What is required = Copy the listing below line for line, starting at its first line and ending with the line that has "3R-Cl2Zr, R3m, DFT" in it. Add nothing.
*** Input records ***
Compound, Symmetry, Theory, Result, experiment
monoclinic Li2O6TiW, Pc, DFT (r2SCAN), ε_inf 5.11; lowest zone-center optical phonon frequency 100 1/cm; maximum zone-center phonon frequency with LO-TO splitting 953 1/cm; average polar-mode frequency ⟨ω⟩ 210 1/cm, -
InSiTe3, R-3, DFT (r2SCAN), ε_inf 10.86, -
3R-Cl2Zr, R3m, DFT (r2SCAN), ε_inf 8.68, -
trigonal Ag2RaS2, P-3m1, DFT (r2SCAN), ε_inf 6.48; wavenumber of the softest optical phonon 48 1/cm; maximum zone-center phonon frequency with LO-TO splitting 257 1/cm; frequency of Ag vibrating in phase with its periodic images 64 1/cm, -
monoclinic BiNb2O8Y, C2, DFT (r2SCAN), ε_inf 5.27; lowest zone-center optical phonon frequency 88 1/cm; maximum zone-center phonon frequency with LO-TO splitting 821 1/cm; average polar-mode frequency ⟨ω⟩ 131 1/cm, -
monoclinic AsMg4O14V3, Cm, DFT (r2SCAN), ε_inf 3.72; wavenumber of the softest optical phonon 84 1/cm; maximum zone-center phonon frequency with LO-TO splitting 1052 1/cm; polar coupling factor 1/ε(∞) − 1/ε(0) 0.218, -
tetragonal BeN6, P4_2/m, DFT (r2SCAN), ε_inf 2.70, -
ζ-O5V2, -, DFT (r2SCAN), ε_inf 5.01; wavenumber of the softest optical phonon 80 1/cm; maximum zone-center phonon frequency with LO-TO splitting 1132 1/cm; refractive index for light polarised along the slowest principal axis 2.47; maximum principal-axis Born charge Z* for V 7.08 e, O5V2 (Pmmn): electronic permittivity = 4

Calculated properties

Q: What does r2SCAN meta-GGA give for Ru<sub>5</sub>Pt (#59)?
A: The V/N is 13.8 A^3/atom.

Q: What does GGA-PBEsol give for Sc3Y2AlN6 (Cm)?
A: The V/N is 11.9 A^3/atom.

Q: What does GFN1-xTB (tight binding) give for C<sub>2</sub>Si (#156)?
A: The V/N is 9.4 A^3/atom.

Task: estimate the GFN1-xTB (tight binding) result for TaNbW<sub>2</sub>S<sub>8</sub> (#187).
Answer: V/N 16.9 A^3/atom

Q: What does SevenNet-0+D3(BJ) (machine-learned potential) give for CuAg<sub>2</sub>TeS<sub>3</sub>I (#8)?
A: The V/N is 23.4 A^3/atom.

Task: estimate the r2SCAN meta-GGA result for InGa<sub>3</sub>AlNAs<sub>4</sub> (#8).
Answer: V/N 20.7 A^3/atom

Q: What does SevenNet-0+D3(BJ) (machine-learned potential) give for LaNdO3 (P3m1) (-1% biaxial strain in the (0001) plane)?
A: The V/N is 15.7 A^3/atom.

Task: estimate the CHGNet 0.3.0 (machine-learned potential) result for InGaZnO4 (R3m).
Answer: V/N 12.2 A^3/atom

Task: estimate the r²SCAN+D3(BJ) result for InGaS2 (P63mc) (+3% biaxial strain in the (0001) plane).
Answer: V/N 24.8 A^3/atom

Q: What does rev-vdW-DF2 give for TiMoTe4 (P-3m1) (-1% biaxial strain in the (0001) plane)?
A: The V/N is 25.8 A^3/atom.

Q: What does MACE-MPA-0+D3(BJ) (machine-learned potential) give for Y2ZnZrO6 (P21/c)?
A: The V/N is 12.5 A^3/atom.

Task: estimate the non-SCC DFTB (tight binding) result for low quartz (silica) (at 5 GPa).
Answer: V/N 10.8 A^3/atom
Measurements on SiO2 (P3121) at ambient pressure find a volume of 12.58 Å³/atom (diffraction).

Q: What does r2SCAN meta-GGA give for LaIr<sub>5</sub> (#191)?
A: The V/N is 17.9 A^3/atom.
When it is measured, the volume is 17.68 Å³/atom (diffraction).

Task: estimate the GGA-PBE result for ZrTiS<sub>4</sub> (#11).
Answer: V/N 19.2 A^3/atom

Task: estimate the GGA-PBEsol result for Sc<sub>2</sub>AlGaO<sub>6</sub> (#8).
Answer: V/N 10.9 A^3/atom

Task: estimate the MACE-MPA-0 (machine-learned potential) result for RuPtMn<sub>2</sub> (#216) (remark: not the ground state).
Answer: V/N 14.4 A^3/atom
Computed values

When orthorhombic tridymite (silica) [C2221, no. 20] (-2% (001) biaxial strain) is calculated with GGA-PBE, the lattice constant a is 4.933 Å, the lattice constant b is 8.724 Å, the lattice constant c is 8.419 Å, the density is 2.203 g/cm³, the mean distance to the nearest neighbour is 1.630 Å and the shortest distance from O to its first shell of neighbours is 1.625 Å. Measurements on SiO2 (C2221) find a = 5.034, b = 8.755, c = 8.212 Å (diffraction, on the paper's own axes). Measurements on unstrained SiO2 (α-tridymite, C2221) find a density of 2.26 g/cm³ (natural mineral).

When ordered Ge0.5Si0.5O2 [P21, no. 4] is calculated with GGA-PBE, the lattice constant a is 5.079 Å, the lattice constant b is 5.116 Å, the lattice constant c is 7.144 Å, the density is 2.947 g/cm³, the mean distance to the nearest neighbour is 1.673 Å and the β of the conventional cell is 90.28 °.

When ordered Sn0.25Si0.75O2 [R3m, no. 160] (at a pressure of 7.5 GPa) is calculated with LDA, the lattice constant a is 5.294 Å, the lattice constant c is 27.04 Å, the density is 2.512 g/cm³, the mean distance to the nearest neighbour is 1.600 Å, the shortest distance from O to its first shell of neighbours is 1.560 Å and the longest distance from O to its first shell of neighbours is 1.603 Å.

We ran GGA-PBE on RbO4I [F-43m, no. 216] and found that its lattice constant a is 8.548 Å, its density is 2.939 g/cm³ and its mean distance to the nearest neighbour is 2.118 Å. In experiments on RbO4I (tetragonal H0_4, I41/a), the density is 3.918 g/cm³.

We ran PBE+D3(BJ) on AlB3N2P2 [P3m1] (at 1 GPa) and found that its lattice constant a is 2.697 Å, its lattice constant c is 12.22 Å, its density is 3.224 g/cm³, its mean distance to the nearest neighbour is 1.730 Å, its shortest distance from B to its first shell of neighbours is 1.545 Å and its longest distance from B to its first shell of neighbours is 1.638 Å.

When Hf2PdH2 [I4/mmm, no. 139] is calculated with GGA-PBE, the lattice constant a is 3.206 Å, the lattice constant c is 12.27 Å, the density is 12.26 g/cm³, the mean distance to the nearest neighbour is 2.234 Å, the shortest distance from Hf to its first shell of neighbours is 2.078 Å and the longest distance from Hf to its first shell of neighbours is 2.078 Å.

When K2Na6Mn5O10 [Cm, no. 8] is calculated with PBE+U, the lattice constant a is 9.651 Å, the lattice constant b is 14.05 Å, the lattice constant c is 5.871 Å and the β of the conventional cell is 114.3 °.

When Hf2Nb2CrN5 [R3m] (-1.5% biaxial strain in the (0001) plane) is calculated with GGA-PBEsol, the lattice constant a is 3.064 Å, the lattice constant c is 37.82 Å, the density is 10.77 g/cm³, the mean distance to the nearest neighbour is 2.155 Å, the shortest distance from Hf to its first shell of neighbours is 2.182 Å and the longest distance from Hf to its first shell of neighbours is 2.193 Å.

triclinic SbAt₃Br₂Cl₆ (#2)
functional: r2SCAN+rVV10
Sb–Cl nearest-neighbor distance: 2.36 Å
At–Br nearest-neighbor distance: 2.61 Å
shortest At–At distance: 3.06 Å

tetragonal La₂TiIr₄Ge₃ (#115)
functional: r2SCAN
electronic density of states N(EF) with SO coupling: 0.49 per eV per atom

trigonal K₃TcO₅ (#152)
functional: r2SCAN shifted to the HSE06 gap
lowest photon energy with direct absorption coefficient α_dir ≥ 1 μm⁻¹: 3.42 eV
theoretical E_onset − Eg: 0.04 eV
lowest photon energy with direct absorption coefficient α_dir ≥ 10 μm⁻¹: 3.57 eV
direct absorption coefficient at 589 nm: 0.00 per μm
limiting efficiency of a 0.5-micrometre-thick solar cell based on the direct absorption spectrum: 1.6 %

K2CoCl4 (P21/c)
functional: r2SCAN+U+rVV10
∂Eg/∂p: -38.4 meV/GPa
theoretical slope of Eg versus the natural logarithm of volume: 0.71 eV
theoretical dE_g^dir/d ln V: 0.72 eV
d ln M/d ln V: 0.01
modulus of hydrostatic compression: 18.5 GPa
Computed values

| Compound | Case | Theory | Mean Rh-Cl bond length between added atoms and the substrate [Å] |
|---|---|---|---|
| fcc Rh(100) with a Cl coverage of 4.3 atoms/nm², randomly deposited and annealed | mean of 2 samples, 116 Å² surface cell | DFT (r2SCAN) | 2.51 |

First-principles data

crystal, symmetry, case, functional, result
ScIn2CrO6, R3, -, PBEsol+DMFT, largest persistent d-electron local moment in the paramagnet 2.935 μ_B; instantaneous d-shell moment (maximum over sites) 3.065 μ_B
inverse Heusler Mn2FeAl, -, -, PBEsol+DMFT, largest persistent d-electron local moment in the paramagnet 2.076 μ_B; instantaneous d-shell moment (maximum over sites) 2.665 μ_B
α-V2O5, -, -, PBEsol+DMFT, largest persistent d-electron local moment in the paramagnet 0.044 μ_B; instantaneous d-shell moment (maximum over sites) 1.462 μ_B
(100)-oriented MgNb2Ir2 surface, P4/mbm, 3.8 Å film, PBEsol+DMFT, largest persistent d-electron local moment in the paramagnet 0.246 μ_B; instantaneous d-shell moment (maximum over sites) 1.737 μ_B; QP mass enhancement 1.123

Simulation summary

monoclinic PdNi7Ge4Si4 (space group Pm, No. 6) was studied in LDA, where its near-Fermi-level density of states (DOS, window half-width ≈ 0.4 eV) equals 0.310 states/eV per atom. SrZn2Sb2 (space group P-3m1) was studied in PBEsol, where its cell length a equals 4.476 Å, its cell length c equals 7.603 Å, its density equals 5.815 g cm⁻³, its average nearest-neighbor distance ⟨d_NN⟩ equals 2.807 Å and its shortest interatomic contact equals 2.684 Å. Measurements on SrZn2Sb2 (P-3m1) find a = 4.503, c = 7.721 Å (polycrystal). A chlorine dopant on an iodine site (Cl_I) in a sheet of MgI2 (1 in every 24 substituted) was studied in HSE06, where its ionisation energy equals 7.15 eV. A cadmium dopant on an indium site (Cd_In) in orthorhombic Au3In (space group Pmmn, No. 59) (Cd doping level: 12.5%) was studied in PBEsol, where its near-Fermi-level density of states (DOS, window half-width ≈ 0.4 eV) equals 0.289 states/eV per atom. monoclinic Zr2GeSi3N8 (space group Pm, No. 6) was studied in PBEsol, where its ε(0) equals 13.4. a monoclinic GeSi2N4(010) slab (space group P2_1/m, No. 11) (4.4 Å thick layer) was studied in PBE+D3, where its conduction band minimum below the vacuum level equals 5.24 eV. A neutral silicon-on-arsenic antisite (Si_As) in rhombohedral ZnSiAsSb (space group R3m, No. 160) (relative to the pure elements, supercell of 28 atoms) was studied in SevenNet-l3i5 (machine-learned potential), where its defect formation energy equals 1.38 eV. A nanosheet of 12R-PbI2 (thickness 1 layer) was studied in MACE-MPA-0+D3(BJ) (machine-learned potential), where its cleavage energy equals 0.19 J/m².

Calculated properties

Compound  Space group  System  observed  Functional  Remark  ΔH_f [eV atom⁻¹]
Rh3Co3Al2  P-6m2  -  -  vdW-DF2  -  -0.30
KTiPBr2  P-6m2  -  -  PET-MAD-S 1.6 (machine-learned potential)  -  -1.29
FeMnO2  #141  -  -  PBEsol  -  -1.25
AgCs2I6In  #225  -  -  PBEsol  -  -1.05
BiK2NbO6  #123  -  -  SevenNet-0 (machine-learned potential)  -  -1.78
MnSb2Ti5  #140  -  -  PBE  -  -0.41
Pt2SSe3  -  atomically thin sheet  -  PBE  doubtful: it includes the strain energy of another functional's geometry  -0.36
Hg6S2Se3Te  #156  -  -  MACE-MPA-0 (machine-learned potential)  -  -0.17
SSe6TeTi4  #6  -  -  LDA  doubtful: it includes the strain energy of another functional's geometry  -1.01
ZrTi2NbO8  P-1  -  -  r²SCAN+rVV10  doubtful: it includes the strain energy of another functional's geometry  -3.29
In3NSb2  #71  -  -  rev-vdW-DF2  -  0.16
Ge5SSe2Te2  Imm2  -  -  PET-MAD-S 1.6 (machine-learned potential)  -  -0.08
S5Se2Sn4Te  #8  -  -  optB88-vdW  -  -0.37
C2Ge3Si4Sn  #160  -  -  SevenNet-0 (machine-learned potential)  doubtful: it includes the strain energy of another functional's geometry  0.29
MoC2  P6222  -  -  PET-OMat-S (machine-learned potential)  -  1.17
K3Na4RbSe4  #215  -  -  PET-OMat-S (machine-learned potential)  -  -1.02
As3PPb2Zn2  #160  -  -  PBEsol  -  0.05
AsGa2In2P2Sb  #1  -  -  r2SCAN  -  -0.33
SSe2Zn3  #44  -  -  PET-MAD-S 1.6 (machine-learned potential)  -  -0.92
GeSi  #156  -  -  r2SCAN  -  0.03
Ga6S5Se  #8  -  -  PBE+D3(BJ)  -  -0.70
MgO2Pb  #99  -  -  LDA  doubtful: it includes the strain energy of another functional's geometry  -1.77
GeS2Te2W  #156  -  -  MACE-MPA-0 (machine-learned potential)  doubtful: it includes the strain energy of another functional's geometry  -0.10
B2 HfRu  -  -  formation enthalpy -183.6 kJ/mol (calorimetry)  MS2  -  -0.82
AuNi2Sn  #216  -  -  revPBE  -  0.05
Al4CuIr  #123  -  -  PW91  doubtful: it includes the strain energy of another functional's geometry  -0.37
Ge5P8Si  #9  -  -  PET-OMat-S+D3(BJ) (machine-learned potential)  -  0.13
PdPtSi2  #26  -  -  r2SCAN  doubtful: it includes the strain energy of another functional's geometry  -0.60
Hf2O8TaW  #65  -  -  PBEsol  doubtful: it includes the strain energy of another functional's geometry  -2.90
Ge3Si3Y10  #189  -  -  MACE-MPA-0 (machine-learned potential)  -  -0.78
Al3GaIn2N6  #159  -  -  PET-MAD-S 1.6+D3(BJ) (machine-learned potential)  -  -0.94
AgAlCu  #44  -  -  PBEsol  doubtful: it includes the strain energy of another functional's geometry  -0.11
*** End of Input records ***
Solution to the problem =
Compound, Symmetry, Theory, Result, experiment
monoclinic Li2O6TiW, Pc, DFT (r2SCAN), ε_inf 5.11; lowest zone-center optical phonon frequency 100 1/cm; maximum zone-center phonon frequency with LO-TO splitting 953 1/cm; average polar-mode frequency ⟨ω⟩ 210 1/cm, -
InSiTe3, R-3, DFT (r2SCAN), ε_inf 10.86, -
3R-Cl2Zr, R3m, DFT (r2SCAN), ε_inf 8.68, -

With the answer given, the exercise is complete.